My mother tells me to go to church and thank the Lord for another birthday. Mindful of my sensibilities, she reiterates I do NOT necessarily need to attend mass. I need only put my body within the church premises, perform the requisite rituals one need do in such an event; such as making the sign of the cross, kneeling, kissing or wiping with a kerchief of any one among the available figurines' hand. Upon careful observance of said rituals, any good Catholic may then pronounce I have done my religious duty as one who is celebrating another year of being alive.

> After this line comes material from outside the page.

0.9252, 0.86, 0.8979], ["Sc", 0.4124, 0.7843, 0.714], ["Hf", 0.8659, 0.1575, 0.8217], ["Sc", 0.825, 0.4702, 0.7599], ["O", 0.6714, 0.3468, 0.6275], ["O", 0.838, 0.0154, 0.6743], ["Sc", 0.5, 0.2952, 0.7675], ["O", 0.9156, 0.3736, 0.7904], ["O", 0.6661, 0.8296, 0.9647], ["O", 0.6693, 0.3423, 0.9634], ["O", 0.3512, 0.1785, 0.9634], ["O", 0.8089, 0.6124, 0.7272], ["Sc", 0.6612, 0.0259, 0.6551], ["O", 0.3861, 0.1993, 0.6815], ["O", 0.3245, 0.6711, 0.9643], ["O", 0.3118, 0.9485, 0.7798], ["O", 0.284, 0.625, 0.6811], ["O", 0.2566, 0.48, 0.8554], ["Sc", 0.3336, 0.6395, 0.8228], ["O", 0.4817, 0.4352, 0.7417], ["Sc", 0.8115, 0.6433, 0.8826], ["O", 0.4643, 0.8094, 0.8429], ["O", 0.6743, 0.8428, 0.627], ["O", 0.2924, 0.9259, 0.686], ["O", 0.5247, 0.6008, 0.7982], ["O", 0.1818, 0.8597, 0.6288], ["O", 0.2313, 0.449, 0.7919], ["Sc", 0.9831, 0.8303, 0.9407], ["O", 0.4779, 0.6735, 0.9029], ["Sc", 0.6245, 0.5749, 0.7096], ["Hf", 0.92, 0.0321, 0.8838], ["Sc", 0.1895, 0.7318, 0.7766], ["O", 0.507, 0.8499, 0.6742], ["O", 0.1511, 0.6519, 0.8173], ["O", 0.8317, 0.1596, 0.9647], ["Sc", 0.9591, 0.0232, 0.7105], ["O", 0.83, 0.578, 0.8438], ["O", 0.9972, 0.9922, 0.9638], ["Sc", 0.1551, 0.6602, 0.9386], ["Sc", 0.8278, 0.4702, 0.9335], ["O", 0.3479, 0.6741, 0.6258], ["O", 0.6524, 0.1668, 0.6834], ["Sc", 0.2031, 0.0253, 0.6614], ["O", 0.0331, 0.2079, 0.9083], ["O", 0.0088, 0.0117, 0.6285], ["O", 0.3419, 0.1775, 0.6275], ["O", 0.3723, 0.3803, 0.9129], ["Sc", 0.3065, 0.3031, 0.7111], ["Sc", 0.007, 0.3103, 0.9423], ["Hf", 0.8544, 0.4405, 0.6607], ["Sc", 0.2321, 0.3022, 0.8221], ["O", 0.1811, 0.5103, 0.9156], ["O", 0.3883, 0.7374, 0.7773], ["O", 0.0014, 0.4949, 0.9641], ["O", 0.9938, 0.8689, 0.6831], ["O", 0.6891, 0.0767, 0.7983], ["O", 0.9855, 0.5026, 0.6267], ["O", 0.9096, 0.1422, 0.7356], ["Sc", 0.4934, 0.3401, 0.9397], ["O",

My boyfriend calls and pretty much reiterates what my mother has said. Go to church and thank God for another birthday. What does this business of church-going on birthdays really mean anyway? That I should be thankful that God tolerates my living on earth? And that he or she or it has been gracious enough to make sure I do not number among the millions of other beings who have no food to eat, no shelter under which to lay, no job that generates enough to provide the aforementioned basic needs? Should I be properly thankful then that this almighty power consents that I need not steal, murder or commit other inhumane acts in order that I might live? That his or her or its beacon of blessing and endless love is shining expressly on myself, the chosen child? Whew. Such pressure indeed to do my birthday duty and go to Church.
What an ingrate I would be indeed to waste such gifts given me, most important of which is that I am still in a relatively well-preserved state of being ALIVE whereas many more are in varying states of sub-human existence. I shall do what is expected of me then, and humble myself upon the altar of such a gracious, if selective, provider.